I want to share a story. The tale of the journey an artwork. Today a student’s piece finally found where it was going. She started with a proposal to make some kind of moving box…I don’t even know. I didn’t quite understand it. But, she jumped in and started working, trying to figure out how to make it move. She cut thin cardboard into enough squares and rectangles to make a box. She found some string and 2 buttons to help pull the walls down.
When she got frustrated because she couldn’t make it do what she wanted, she took the box and began to spray paint. Every day she did a different side, experimenting with the spray paint. Trying different color combos and using different tools. Learning all this on her own. She then decided she would instead turn her box into a lampshade.

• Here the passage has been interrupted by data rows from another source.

Calculated properties

Calculations on CaGeSeO$_6$ (#163) with r²SCAN yield a Bader volume averaged over Ca sites of 12.2 Å^3, a Bader volume averaged over Ge sites of 6.1 Å^3, a Bader volume averaged over Se sites of 6.2 Å^3 and a Bader volume averaged over O sites of 13.3 Å^3.
With r²SCAN, we obtain for gadolinium digermanate (Gd$_2$Ge$_2$O$_7$) (#92) a 4p orbital population per Ge atom (occupied states) of 1.0, a centroid of the occupied Ge 4p PDOS (E$_{VBM}$ = 0) of -3.52 eV, a 2p orbital population per O atom (occupied states) of 5.0 and a centroid of the occupied O 2p PDOS (E$_{VBM}$ = 0) of -1.81 eV.
With r2SCAN+rVV10, we obtain for dipotassium hexabromoosmate (K$_2$OsBr$_6$) (#139) a net magnetic moment μ of 0.00 μB/atom.
With r2SCAN+rVV10, we obtain for Al$_2$Sr$_2$Br (#166) an optical absorption per unit volume of a small spherical particle in water between 400 and 700 nm of 20 μm²/μm³ and an optical absorption per unit volume of a small spherical particle in water between 700 and 1350 nm of 3.8 μm²/μm³.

With PET-OMAD-S (machine-learned potential), we obtain for rhombohedral LiInO₂ [R3̄m] a lowest optical phonon at the zone centre (negative if imaginary) of 122.7 cm⁻¹.
Calculations on cubic K₂TlIn [F4̄3m] with PET-OMat-S (machine-learned potential) yield a lowest optical phonon at the zone centre (negative if imaginary) of 49.05 cm⁻¹.
With PET-OMat-S (machine-learned potential), we obtain for wurtzite GaN [P63mc] a lowest optical phonon at the zone centre (negative if imaginary) of 145.6 cm⁻¹.
With PBEsol+D3(BJ), we obtain for wurtzite InAs [P63mc] (+2% uniaxial strain along [1-100]) a lowest optical phonon at the zone centre (negative if imaginary) of 35.44 cm⁻¹.
Calculations on hexagonal Gd₂O₃ with MACE-MPA-0+D3(BJ) (machine-learned potential) yield a lowest optical phonon at the zone centre (negative if imaginary) of 96.23 cm⁻¹.
Calculations on tetragonal MgZnO₂ [P4̄m2] (+2% biaxial (001) strain at constant perpendicular cell length) with GGA-PBE yield a lowest optical phonon at the zone centre (negative if imaginary) of 186.5 cm⁻¹ and a mean electronic relative permittivity of 3.840.
With DFT-LDA, we obtain for hexagonal WS₂ [P6₃/mmc] (at the lattice parameters of WSe₂) a lowest optical phonon at the zone centre (negative if imaginary) of 12.61 cm⁻¹.
Calculations on trigonal TiZrS₂Se₂ [P3m1] with PET-OMat-S+D3(BJ) (machine-learned potential) yield a lowest optical phonon at the zone centre (negative if imaginary) of 35.43 cm⁻¹.
Calculations on trigonal AuPdSn₂ [P3̄m1] (at the lattice parameters of AuCuSn₂) with GGA-PBE yield a lowest optical phonon at the zone centre (negative if imaginary) of 61.31 cm⁻¹.
With rVV10, we obtain for monoclinic ZrPtS₄ [C2/m] (+0.8% axial strain in the [001] direction) a lowest optical phonon at the zone centre (negative if imaginary) of -110.1 cm⁻¹.
Calculations on trigonal Al₂PAs [P3m1] (+2% biaxial (0001) strain at constant perpendicular cell length) with DFT-LDA yield a lowest optical phonon at the zone centre (negative if imaginary) of 50.29 cm⁻¹, a mean electronic relative permittivity of 9.024 and a long-wavelength refractive index (mean over directions) of 3.004.
Calculations on rhombohedral In₂ClBr [R3̄m] with PET-OMat-S (machine-learned potential) yield a lowest optical phonon at the zone centre (negative if imaginary) of 30.51 cm⁻¹.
Compound & Space group & Case & Theory & Remark & Result & expt. \\
\hline
strontium calcium silicide SrCa$_3$Si$_8$ & #21 & - & DFT-r2SCAN & - & unit-cell edge length a 6.113 Å; b 13.56 Å; lattice constant c 6.124 Å; density 2.830 g/cc; mean distance to the closest neighbouring atom 2.573 Å; shortest Sr nearest-neighbour distance 3.149 Å & - \\
intermetallic Sr$_2$Hg$_4$CdSn & #166 & - & DFT-PBE & - & ΔH$_f$ -0.4 eV atom⁻¹ & - \\
h-BN & P63/mmc & +3.6% uniaxial strain along [1-100] & HSE06@PBE & - & calculated bandgap energy 4.6 eV & unstrained BN (hexagonal, P63/mmc): band gap = 6.4 eV (approximate) \\
GeSi3 & C2 & - & r2SCAN+rVV10 & doubtful & N(E) within ~0.2 eV of E$_F$ 0.057 states/eV per atom & - \\
TiPb$_2$S$_4$Se$_2$ & #164 & - & AM05 & doubtful: it includes the strain energy of another functional's geometry & ΔH$_f$ -0.4 eV atom⁻¹ & - \\
intermetallic Hf$_3$Ta & #25 & - & DFT-PBEsol & - & ΔH$_f$ 0.1 eV atom⁻¹ & - \\
barium lanthanum manganese oxide Ba$_2$La$_2$MnO$_6$ & #139 & under uniaxial strain of -0.5% in the [110] direction & PW91 & doubtful & N(E) within ~0.4 eV of E$_F$ 0.193 states/eV per atom; spin polarization ratio near the Fermi energy -27.42 % & - \\
AuSbAsCl & P3m1 & at 6 GPa & DFT (LDA) & - & volume per atom 20 Å³/atom & - \\
BiSb$_3$S$_6$ & #160 & - & PBE+D3(BJ) & - & volume per atom 24 Å³/atom & - \\
TiWAl & P-6m2 & at 7.5 GPa & DFT-PBEsol & - & unit-cell edge length a 4.434 Å; lattice constant c 2.629 Å; density 9.598 g/cc; mean distance to the closest neighbouring atom 2.583 Å; shortest Ti nearest-neighbour distance 2.560 Å; first-shell Ti bond distance (max.) 2.878 Å & - \\
indium gallium antimonide In$_3$Ga$_5$Sb$_8$ & #6 & - & DFT-PBE & - & volume per atom 32 Å³/atom & - \\
lithium lanthanum bromide LiLaBr$_4$ & #166 & - & PBE+D3(BJ) & - & volume per atom 27 Å³/atom & - \\
1T-RhTe$_2$ & - & - & PET-OMat-S (machine-learned potential) & - & volume per atom 25 Å³/atom & RhTe2 (Pa-3): volume = 22.27 Å³/atom (diffraction) \\
intermetallic NiAg$_3$ & #123 & under uniaxial strain of -1.5% in the [110] direction & revPBE & - & average electron speed at the Fermi level 5.427 10⁵ m/s & - \\
marcasite-type OsP$_2$ & #58 & uniaxially strained by +1.6% along [010], zero transverse strain & DFT-PBE & without LO-TO splitting & maximum zone-center phonon frequency (no LO-TO splitting) 508 cm-1 & - \\
indium gallium nitride In$_2$GaN$_3$ & #8 & - & PBE0@PBE & - & calculated minimum direct band gap 1.746 eV & - \\
ReCu & P4/mmm & - & DFT-PBE & - & density 15.26 g/cc; mean distance to the closest neighbouring atom 2.589 Å; unit-cell edge length a 2.589 Å; lattice constant c 4.054 Å; ⟨d⟩ from the Re site to its 12 NNs 2.684 Å & - \\
wurtzite GaSb & P63mc & -0.5% uniaxial strain along [0001] & DFT-PBE & - & volume per atom 30 Å³/atom & - \\
sodium tin phosphide NaSnP & #186 & (10-10)-plane biaxial strain: +2% & DFT-PBE & doubtful & mean electronic dielectric constant ε$_∞$ 10.57; n$_∞$ (orientational average) 3.251 & - \\
intermetallic TiCo & #221 & (001)-plane biaxial strain: +1.5% & DFT-PBEsol & doubtful & total magnetic moment per atom 0.3 μ_B/atom & - \\
TaMo3S8 & Imm2 & -1.5% biaxial strain in the (010) plane & GFN1-xTB (tight binding) & doubtful: it relaxed to a cell whose proportions differ from the given one's by over 8% & volume per atom 17 Å³/atom & - \\
wurtzite CuH & - & (10-10)-plane biaxial strain: -2% & DFT-PBE & - & volume per atom 8 Å³/atom & unstrained CuH (P63mc): volume = 8.36 Å³/atom (diffraction) \\
potassium tantalum niobium oxide K$_2$TaNbO$_6$ & #160 & - & DFT-PBE & - & calculated minimum direct band gap 1.938 eV & - \\
strontium iron niobium oxide Sr$_2$FeNbO$_6$ & #123 & - & DFT-PBE & not the ground state & volume per atom 13 Å³/atom & - \\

Calculated properties

Formula; Case; Theory; new Ga-Cl bond length in the product [Å]
bare (10-10)-oriented GaN substrate; "etch step *Ga + *NH2 + HCl(g) → *Ga-Cl + NH3(g) (HCl turning NH2 into NH3; once the site has reacted with 2 HCl), simulation cell of 0.99 nm²"; r²SCAN+rVV10; 2.28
DFT results

PBEsol predicts that chalcopyrite LiInTe2 (I-42d) has a density of 4.831 g cm⁻³, an average nearest-neighbor distance of 2.744 Å, a cell length a of 6.416 Å, a c of 12.59 Å and an avg. NN distance at the In site (4 neighbors) of 2.795 Å. As measured, it has a density of 4.87 g/cm³ (tetragonal) and a = 6.419, c = 12.486 Å (tetragonal).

{"formula": "RuCuGa2(110) surface", "sg": "P4/mmm, #123", "case": "4.4 Å thin film", "xc": "LDA (VWN)", "density of states within about 0.2 eV of the Fermi level [states/eV per atom]": 0.621}
{"formula": "BaPt4Ge12", "sg": "Im-3, #204", "case": "aluminum incorporated on the platinum sublattice (Al_Pt), substituted fraction x = 1/8", "xc": "HSE06", "substitution energy [eV]": 1.68}
{"formula": "CeTeCl", "sg": "P4/nmm", "xc": "HISS", "remark": "doubtful", "theoretical band gap [eV]": 1.21}
{"formula": "Ca2MgO3", "sg": "Immm", "case": "(100) surface, 9.7 Å film", "xc": "MS-PBEl", "electron affinity [eV]": 1.37}
{"formula": "La3Au3AlGa5", "sg": "Cm", "xc": "r²SCAN", "density of states within about 0.4 eV of the Fermi level [states/eV per atom]": 0.440, "energy of mixing from LaAuGa2 and LaAuAl2 in the R-3m structure [meV/atom]": 0.055}
{"formula": "TiFe2Al", "sg": "P4/mmm, #123", "case": "cadmium incorporated on the aluminum sublattice (Cd_Al), dopant: Cd, 12.5%", "xc": "PBEsol", "density of states within about 0.4 eV of the Fermi level [states/eV per atom]": 0.947, "net spin moment of the cell [μB]": 6.715, "largest spin moment on one atom [μB]": 0.655}
{"formula": "CaCu2Al(11-20) surface", "sg": "R3m, #160", "case": "10.4 Å thin film", "xc": "HSE06", "theoretical band gap [eV]": 0.00}
{"formula": "In2Al5P3As4", "sg": "R3m, #160", "case": "sulfur incorporated on the arsenic sublattice (S_As) (site 3 of 4), substituted fraction x = 1/12", "xc": "rev-vdW-DF2", "theoretical widest gap near the Fermi level [eV]": 1.007, "theoretical gap between filled and empty levels [eV]": 0.000}
{"formula": "CsYIn2Br6", "sg": "R3, #146", "xc": "r²SCAN", "lattice constant a [Å]": 8.254, "lattice constant c [Å]": 20.98}
{"formula": "TaB", "sg": "Cmcm", "xc": "PBEsol", "density of states within about 0.4 eV of the Fermi level [states/eV per atom]": 0.208}
{"formula": "CdZn3Se2Te2", "sg": "P3m1", "case": "Hg substituting for Cd, 1 in 4", "xc": "r²SCAN", "lattice constant a [Å]": 4.225, "lattice constant c [Å]": 14.05, "mean distance from the doped site to its 4 nearest neighbours [Å]": 2.738, "change in volume per atom [%]": 0.064}
{"formula": "Bi2Se3(100) surface", "sg": "P21/m, #11", "case": "7.2 Å thin film", "xc": "HSE06", "mean distance to the nearest neighbour [Å]": 2.756, "distance between the film's outermost nuclei [Å]": 6.085, "shortest distance between two atoms [Å]": 2.678}
{"formula": "BaFeO6I", "sg": "P312, #149", "case": "neutral vacancy on the oxygen sublattice (V_O), 27-site supercell, all Δμ = 0 relative to the elemental phases", "xc": "rMS-RPBEl", "remark": "not the ground state; doubtful: it includes the strain energy of another functional's geometry", "defect formation energy [eV]": 0.16}
{"formula": "AgLiCdSiS4", "sg": "I-4, #82", "xc": "HSE06", "theoretical band gap [eV]": 2.90}
{"formula": "Ti2PtPd", "sg": "Cmmm, #65", "xc": "LDA", "density of states within about 0.4 eV of the Fermi level [states/eV per atom]": 1.113}
{"formula": "rock-salt InAs(110) surface", "case": "12.0 Å thin film", "xc": "r²SCAN", "work function [eV]": 4.80, "observed": "InAs (F-43m): work function = 4.9 eV (single crystal, (110) face, n-type)"}
{"formula": "NaFeAlH6", "sg": "P312, #149", "case": "neutral interstitial fluorine atom (F_i), 72-site supercell, all Δμ = 0 relative to the elemental phases", "xc": "LDA", "remark": "doubtful: it includes the strain energy of another functional's geometry", "defect formation energy [eV]": -3.80}
{"formula": "In4GaP4As", "sg": "Imm2", "case": "(010) surface, 6.2 Å film", "xc": "r²SCAN", "electron affinity [eV]": 4.73}
{"formula": "Ca3V2O8", "sg": "C2/m, #12", "case": "titanium incorporated on the vanadium sublattice (Ti_V), substituted fraction x = 1/8", "xc": "HSE06", "lattice constant a [Å]": 10.20, "lattice constant b [Å]": 5.518, "lattice constant c [Å]": 6.697, "mean distance from the doped site to its 4 nearest neighbours [Å]": 1.812, "change in volume per atom [%]": 2.375}
{"formula": "Sn2WMo2S10", "sg": "Cm, #8", "xc": "r2SCAN+D3(BJ)-ATM", "energy of formation [eV/atom]": -0.59}
{"formula": "ZrTaC2", "sg": "R-3m, #166", "case": "neutral interstitial boron atom (B_i), supercell of 32 atoms", "xc": "OFR2", "density of states within about 0.4 eV of the Fermi level [states/eV per atom]": 0.278}
{"formula": "Cu7Al", "sg": "Fm-3m, #225", "xc": "r²SCAN", "lattice constant a [Å]": 7.224}
{"formula": "YRh6Si4", "sg": "P-6m2, #187", "case": "iron incorporated on the rhodium sublattice (Fe_Rh) (4-fold site), substituted fraction x = 1/18", "xc": "PBEsol", "density of states within about 0.4 eV of the Fermi level [states/eV per atom]": 0.435}
{"formula": "BaMgAsF", "sg": "P4/nmm, #129", "xc": "HSE06", "theoretical smallest direct gap [eV]": 2.195}
{"formula": "Ta2MoN3", "sg": "P-6m2, #187", "xc": "PET-OMat-S (machine-learned potential)", "lowest optical phonon at the zone centre (negative if imaginary) [cm⁻¹]": 111.3}
{"formula": "Ag2RhBr6", "sg": "P-31m", "xc": "r2SCAN+rVV10", "density of states within about 0.4 eV of the Fermi level [states/eV per atom]": 0.784}
{"formula": "Hf3Mo2Pd(010) surface", "sg": "Cmmm, #65", "case": "13.7 Å thin film", "xc": "HSE06", "work function [eV]": 4.53}
{"formula": "L12 Ni3Ge(111) surface", "case": "10.2 Å thin film", "xc": "PBEsol", "surface energy [J/m2]": 1.95}
{"formula": "Zn12SiGe5O24", "sg": "P1, #1", "xc": "rigid-ion Morse (force field)", "remark": "doubtful: the cell isn't fully relaxed", "volume [Å³/atom]": 13.1}
{"formula": "MgScZr", "sg": "P4/nmm, #129", "xc": "PET-OMat-S (machine-learned potential)", "remark": "without LO-TO splitting", "top optical phonon [cm-1]": 248}
{"formula": "trirutile-type MgBi2O6(001) surface", "case": "9.8 Å thin film", "xc": "PBEsol", "ionization energy [eV]": 6.82}
{"formula": "PtAg2", "sg": "P2/m", "case": "(001) surface, 12.3 Å film", "xc": "HSE06", "remark": "doubtful: it includes the strain energy of another functional's geometry", "surface energy [J/m2]": 1.13}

YZn2 in Imma, No. 74 | PBEsol | electron-phonon-coupling-weighted log-average phonon energy: 13.0 meV | clean-limit London penetration depth: 58 nm | coherence length ξ of the defect-free superconductor: 956 nm | product λ⟨ω²⟩ of EPC constant and mean square phonon frequency: 94 meV²
ScPd5Be2 in I4/mmm, No. 139 | PBEsol | electron-phonon-coupling-weighted log-average phonon energy: 21.7 meV | product λ⟨ω²⟩ of EPC constant and mean square phonon frequency: 169 meV²
ε-NbN in P63/mmc | PBEsol | electron-phonon-coupling-weighted log-average phonon energy: 36.2 meV | product λ⟨ω²⟩ of EPC constant and mean square phonon frequency: 339 meV²
pyrite-type osmium dioxide | PBEsol | electron-phonon-coupling-weighted log-average phonon energy: 46.6 meV | product λ⟨ω²⟩ of EPC constant and mean square phonon frequency: 1055 meV²
ReTcZn in P-3m1 | PBEsol | electron-phonon-coupling-weighted log-average phonon energy: 18.2 meV | clean-limit London penetration depth: 48 nm | coherence length ξ of the defect-free superconductor: 230 nm | spread of SC gap Δ(k) over the FS: 59 % | product λ⟨ω²⟩ of EPC constant and mean square phonon frequency: 216 meV²
Li2SrAl in Fm-3m, No. 225 | PBEsol | electron-phonon-coupling-weighted log-average phonon energy: 11.7 meV | clean-limit London penetration depth: 78 nm | coherence length ξ of the defect-free superconductor: 77 nm | spread of SC gap Δ(k) over the FS: 36 % | product λ⟨ω²⟩ of EPC constant and mean square phonon frequency: 283 meV²
Ba2Mg3Cd in R-3m, No. 166 | PBEsol | electron-phonon-coupling-weighted log-average phonon energy: 8.1 meV | clean-limit London penetration depth: 76 nm | coherence length ξ of the defect-free superconductor: 66 nm | spread of SC gap Δ(k) over the FS: 19 % | product λ⟨ω²⟩ of EPC constant and mean square phonon frequency: 102 meV²
Li3Sc3AlGe2 in P-62m | PBEsol | electron-phonon-coupling-weighted log-average phonon energy: 19.4 meV | product λ⟨ω²⟩ of EPC constant and mean square phonon frequency: 113 meV²
AgCdAl8 in P4mm | r²SCAN | electron-phonon-coupling-weighted log-average phonon energy: 21.2 meV | r2SCAN London penetration depth λ_L in the clean limit: 26 nm | ξ_0 (clean limit, r2SCAN): 2080 nm | λ_ep⟨(ħω)²⟩ with the r²SCAN functional: 309 meV²
Re2AlSi2 in I4/mmm | PBEsol | electron-phonon-coupling-weighted log-average phonon energy: 19.6 meV | clean-limit London penetration depth: 54 nm | coherence length ξ of the defect-free superconductor: 418 nm | spread of SC gap Δ(k) over the FS: 76 % | product λ⟨ω²⟩ of EPC constant and mean square phonon frequency: 296 meV²
NaSrPt2H6 in P4/mmm | PBEsol | electron-phonon-coupling-weighted log-average phonon energy: 68.3 meV | clean-limit London penetration depth: 34 nm | coherence length ξ of the defect-free superconductor: 1389 nm | spread of SC gap Δ(k) over the FS: 69 % | product λ⟨ω²⟩ of EPC constant and mean square phonon frequency: 3405 meV²
ScCuBe2 in R-3m, No. 166 | r²SCAN | electron-phonon-coupling-weighted log-average phonon energy: 27.3 meV | r2SCAN London penetration depth λ_L in the clean limit: 50 nm | ξ_0 (clean limit, r2SCAN): 480 nm | relative width of the superconducting gap distribution on the Fermi surface (r2SCAN functional): 33 % | λ_ep⟨(ħω)²⟩ with the r²SCAN functional: 550 meV²
CaBeSi in P-6m2 | PBEsol | electron-phonon-coupling-weighted log-average phonon energy: 28.6 meV | clean-limit London penetration depth: 64 nm | coherence length ξ of the defect-free superconductor: 1422 nm | product λ⟨ω²⟩ of EPC constant and mean square phonon frequency: 555 meV²
ScSe (scandium monoselenide) in P63/mmc, No. 194 | PBEsol | electron-phonon-coupling-weighted log-average phonon energy: 18.1 meV | product λ⟨ω²⟩ of EPC constant and mean square phonon frequency: 151 meV²
Ni2PtSi in I4/mcm, No. 140 | PBEsol | electron-phonon-coupling-weighted log-average phonon energy: 17.5 meV | product λ⟨ω²⟩ of EPC constant and mean square phonon frequency: 41 meV²
Ta2Nb in P-3m1, No. 164 | PBEsol | electron-phonon-coupling-weighted log-average phonon energy: 13.5 meV | clean-limit London penetration depth: 38 nm | coherence length ξ of the defect-free superconductor: 46 nm | spread of SC gap Δ(k) over the FS: 24 % | product λ⟨ω²⟩ of EPC constant and mean square phonon frequency: 227 meV²
Ti5AlC3H in R3m, No. 160 | r²SCAN | electron-phonon-coupling-weighted log-average phonon energy: 36.4 meV | r2SCAN London penetration depth λ_L in the clean limit: 72 nm | ξ_0 (clean limit, r2SCAN): 3346 nm | λ_ep⟨(ħω)²⟩ with the r²SCAN functional: 838 meV²
CuS2 in R-3m | PBEsol | electron-phonon-coupling-weighted log-average phonon energy: 14.9 meV | clean-limit London penetration depth: 45 nm | coherence length ξ of the defect-free superconductor: 987 nm | product λ⟨ω²⟩ of EPC constant and mean square phonon frequency: 175 meV²
MgPd3H in Pm-3m | PBEsol | electron-phonon-coupling-weighted log-average phonon energy: 20.5 meV | clean-limit London penetration depth: 47 nm | coherence length ξ of the defect-free superconductor: 127 nm | spread of SC gap Δ(k) over the FS: 131 % | product λ⟨ω²⟩ of EPC constant and mean square phonon frequency: 805 meV²
Sr2AgAu in Amm2 | PBEsol | electron-phonon-coupling-weighted log-average phonon energy: 8.6 meV | product λ⟨ω²⟩ of EPC constant and mean square phonon frequency: 23 meV²
LuCd2 in P6/mmm | PBEsol | electron-phonon-coupling-weighted log-average phonon energy: 8.6 meV | clean-limit London penetration depth: 39 nm | coherence length ξ of the defect-free superconductor: 3460 nm | product λ⟨ω²⟩ of EPC constant and mean square phonon frequency: 40 meV²
Zr2PI2 in P-3m1, No. 164 | PBEsol | electron-phonon-coupling-weighted log-average phonon energy: 14.0 meV | product λ⟨ω²⟩ of EPC constant and mean square phonon frequency: 92 meV²
Ti2Nb2Hg in I4/mmm, No. 139 | PBEsol | electron-phonon-coupling-weighted log-average phonon energy: 15.8 meV | clean-limit London penetration depth: 54 nm | coherence length ξ of the defect-free superconductor: 236 nm | spread of SC gap Δ(k) over the FS: 57 % | product λ⟨ω²⟩ of EPC constant and mean square phonon frequency: 204 meV² | depairing critical current density in the clean limit: 15 MA/cm²
Pd2AlSi in Fm-3m | PBEsol | electron-phonon-coupling-weighted log-average phonon energy: 11.0 meV | clean-limit London penetration depth: 39 nm | coherence length ξ of the defect-free superconductor: 217 nm | spread of SC gap Δ(k) over the FS: 43 % | product λ⟨ω²⟩ of EPC constant and mean square phonon frequency: 169 meV²
Ti2AsSe in P-6m2, No. 187 | PBEsol | electron-phonon-coupling-weighted log-average phonon energy: 18.6 meV | product λ⟨ω²⟩ of EPC constant and mean square phonon frequency: 168 meV²
BaInSn3 in I4mm, No. 107 | PBEsol | electron-phonon-coupling-weighted log-average phonon energy: 5.2 meV | clean-limit London penetration depth: 49 nm | coherence length ξ of the defect-free superconductor: 469 nm | spread of SC gap Δ(k) over the FS: 47 % | product λ⟨ω²⟩ of EPC constant and mean square phonon frequency: 47 meV²
NiRhH2 in R-3m, No. 166 | PBEsol | electron-phonon-coupling-weighted log-average phonon energy: 26.8 meV | clean-limit London penetration depth: 41 nm | coherence length ξ of the defect-free superconductor: 3927 nm | product λ⟨ω²⟩ of EPC constant and mean square phonon frequency: 690 meV²
NaPo in P63/mmc, No. 194 | PBEsol | electron-phonon-coupling-weighted log-average phonon energy: 3.9 meV | clean-limit London penetration depth: 53 nm | coherence length ξ of the defect-free superconductor: 510 nm | spread of SC gap Δ(k) over the FS: 96 % | product λ⟨ω²⟩ of EPC constant and mean square phonon frequency: 34 meV²
Li3Al2 in R-3m | PBEsol | electron-phonon-coupling-weighted log-average phonon energy: 25.2 meV | product λ⟨ω²⟩ of EPC constant and mean square phonon frequency: 245 meV²
La3Ge in Pm-3m, No. 221 | PBEsol | electron-phonon-coupling-weighted log-average phonon energy: 8.1 meV | clean-limit London penetration depth: 65 nm | coherence length ξ of the defect-free superconductor: 18 nm | spread of SC gap Δ(k) over the FS: 13 % | product λ⟨ω²⟩ of EPC constant and mean square phonon frequency: 121 meV²
Ti4Re3Al in Im-3m, No. 229 | PBEsol | electron-phonon-coupling-weighted log-average phonon energy: 22.3 meV | clean-limit London penetration depth: 52 nm | coherence length ξ of the defect-free superconductor: 119 nm | spread of SC gap Δ(k) over the FS: 71 % | product λ⟨ω²⟩ of EPC constant and mean square phonon frequency: 382 meV²
CaZnSi in P63/mmc, No. 194 | PBEsol | electron-phonon-coupling-weighted log-average phonon energy: 15.6 meV | product λ⟨ω²⟩ of EPC constant and mean square phonon frequency: 76 meV²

Simulation summary

At the DFT (LDA) level, a TiN(110) slab (6.0 Å film) shows a density of states within about 0.2 eV of the Fermi energy of 0.514 states/eV per atom.
At the DFT-PBE level, a tetragonal NiCoHfSi2(100) slab (space group I-4m2) (3.7 Å film) shows a density of states within about 0.2 eV of the Fermi energy of 0.581 states/eV per atom.
According to DFT-PBEsol, the (101) surface of L10 NiFe (space group P4/mmm) (10.1 Å film) has a density of states within about 0.2 eV of the Fermi energy of 0.887 states/eV per atom, a spin polarisation of the electronic states near the Fermi level of -55.14 % and a largest atomic spin magnetic moment of 2.733 μ_B.
According to DFT-PBEsol, a (010) film of NiCu5 (about 11 Å thick, with Fe for the outermost Cu) has a density of states within about 0.2 eV of the Fermi energy of 0.832 states/eV per atom, a spin polarisation of the electronic states near the Fermi level of -55.83 % and a largest atomic spin magnetic moment of 2.793 μ_B.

After completing the forth side, she came back into the room, her face all lit up with the spark of a new idea. “I have a new idea Mrs. Barnett” she said. She began taking tape off her lampshade. A little while later she came to me with 5 smaller pieces; each from a different part of her box. She found a silver piece of matboard in the cardboard bin. She said, this is what I want it to be. She was so happy. I could tell she was much more in love with this piece. So was I.
I write about this because I think that TAB has allowed this type of focus of the journey and the process. If I had decided on the lesson and artwork ahead of time, my student would not have had the chance to stray, to experiment with different ways to work with spray paint, to problem solve, to experience the artistic process first hand. She was able to see that ideas change over time. And to see that it is okay.